Problem:
Your answer should be the lines of the data below that contain "BaIr".
*****
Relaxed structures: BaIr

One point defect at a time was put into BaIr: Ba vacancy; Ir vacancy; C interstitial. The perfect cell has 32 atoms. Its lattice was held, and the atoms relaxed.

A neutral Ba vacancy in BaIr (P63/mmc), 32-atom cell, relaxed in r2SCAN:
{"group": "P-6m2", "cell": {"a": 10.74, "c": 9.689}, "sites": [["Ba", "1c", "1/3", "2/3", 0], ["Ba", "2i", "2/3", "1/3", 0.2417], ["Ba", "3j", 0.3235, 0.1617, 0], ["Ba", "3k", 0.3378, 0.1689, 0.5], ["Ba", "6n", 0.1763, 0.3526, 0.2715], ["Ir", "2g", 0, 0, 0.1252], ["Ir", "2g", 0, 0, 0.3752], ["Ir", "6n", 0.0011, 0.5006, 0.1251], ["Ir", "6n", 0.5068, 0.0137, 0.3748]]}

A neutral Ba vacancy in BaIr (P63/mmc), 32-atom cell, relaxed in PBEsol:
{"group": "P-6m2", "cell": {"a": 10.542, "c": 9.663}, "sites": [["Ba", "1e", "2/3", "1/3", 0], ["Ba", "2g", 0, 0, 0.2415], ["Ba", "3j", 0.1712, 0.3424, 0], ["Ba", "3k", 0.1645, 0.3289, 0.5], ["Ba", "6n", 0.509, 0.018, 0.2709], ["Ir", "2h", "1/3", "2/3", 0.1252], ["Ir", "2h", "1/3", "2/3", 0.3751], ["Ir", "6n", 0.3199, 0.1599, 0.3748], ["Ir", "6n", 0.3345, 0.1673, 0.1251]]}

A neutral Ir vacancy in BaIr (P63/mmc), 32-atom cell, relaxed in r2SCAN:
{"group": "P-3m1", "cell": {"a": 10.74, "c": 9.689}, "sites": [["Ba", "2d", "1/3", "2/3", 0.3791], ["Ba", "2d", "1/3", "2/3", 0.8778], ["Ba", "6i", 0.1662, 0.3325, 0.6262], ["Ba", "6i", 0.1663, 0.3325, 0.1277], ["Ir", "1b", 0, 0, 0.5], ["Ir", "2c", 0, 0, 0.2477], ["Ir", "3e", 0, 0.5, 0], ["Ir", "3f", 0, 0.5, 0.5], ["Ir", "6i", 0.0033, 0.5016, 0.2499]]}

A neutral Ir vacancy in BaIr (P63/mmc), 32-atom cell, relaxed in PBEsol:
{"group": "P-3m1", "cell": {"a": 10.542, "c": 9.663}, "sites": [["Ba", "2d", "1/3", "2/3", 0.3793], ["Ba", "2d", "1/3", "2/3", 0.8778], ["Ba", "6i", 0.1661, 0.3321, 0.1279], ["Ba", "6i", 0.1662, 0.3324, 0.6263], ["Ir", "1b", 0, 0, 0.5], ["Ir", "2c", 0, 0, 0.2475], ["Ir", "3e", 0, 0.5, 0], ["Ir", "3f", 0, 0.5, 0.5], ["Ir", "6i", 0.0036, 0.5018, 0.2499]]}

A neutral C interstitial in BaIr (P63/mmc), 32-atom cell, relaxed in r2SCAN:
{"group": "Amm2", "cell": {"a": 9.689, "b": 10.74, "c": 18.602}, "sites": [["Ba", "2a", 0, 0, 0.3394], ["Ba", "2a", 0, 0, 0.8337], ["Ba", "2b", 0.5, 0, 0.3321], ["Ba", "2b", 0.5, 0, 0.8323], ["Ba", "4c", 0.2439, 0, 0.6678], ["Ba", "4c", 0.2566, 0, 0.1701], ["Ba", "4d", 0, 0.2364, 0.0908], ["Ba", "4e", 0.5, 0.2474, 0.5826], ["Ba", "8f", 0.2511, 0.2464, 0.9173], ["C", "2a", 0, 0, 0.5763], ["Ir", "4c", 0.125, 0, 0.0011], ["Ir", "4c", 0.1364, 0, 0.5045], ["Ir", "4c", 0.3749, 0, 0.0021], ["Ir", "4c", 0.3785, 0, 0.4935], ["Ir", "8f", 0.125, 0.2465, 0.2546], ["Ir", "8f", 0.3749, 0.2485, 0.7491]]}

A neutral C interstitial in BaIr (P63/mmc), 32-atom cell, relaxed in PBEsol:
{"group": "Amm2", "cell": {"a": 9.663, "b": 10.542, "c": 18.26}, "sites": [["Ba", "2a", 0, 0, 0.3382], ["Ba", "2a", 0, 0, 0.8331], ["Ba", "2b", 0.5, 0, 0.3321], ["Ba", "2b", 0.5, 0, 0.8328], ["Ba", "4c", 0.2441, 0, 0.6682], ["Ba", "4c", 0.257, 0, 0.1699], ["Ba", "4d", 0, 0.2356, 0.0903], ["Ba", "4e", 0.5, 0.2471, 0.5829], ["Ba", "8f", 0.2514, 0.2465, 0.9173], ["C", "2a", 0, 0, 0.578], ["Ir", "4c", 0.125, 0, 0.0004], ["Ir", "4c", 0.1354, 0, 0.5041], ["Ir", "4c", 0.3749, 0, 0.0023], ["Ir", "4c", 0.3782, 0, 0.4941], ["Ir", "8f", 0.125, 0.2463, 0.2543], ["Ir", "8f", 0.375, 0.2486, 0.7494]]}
*****
Answer for this exercise:
Relaxed structures: BaIr
One point defect at a time was put into BaIr: Ba vacancy; Ir vacancy; C interstitial. The perfect cell has 32 atoms. Its lattice was held, and the atoms relaxed.
A neutral Ba vacancy in BaIr (P63/mmc), 32-atom cell, relaxed in r2SCAN:
A neutral Ba vacancy in BaIr (P63/mmc), 32-atom cell, relaxed in PBEsol:
A neutral Ir vacancy in BaIr (P63/mmc), 32-atom cell, relaxed in r2SCAN:
A neutral Ir vacancy in BaIr (P63/mmc), 32-atom cell, relaxed in PBEsol:
A neutral C interstitial in BaIr (P63/mmc), 32-atom cell, relaxed in r2SCAN:
A neutral C interstitial in BaIr (P63/mmc), 32-atom cell, relaxed in PBEsol:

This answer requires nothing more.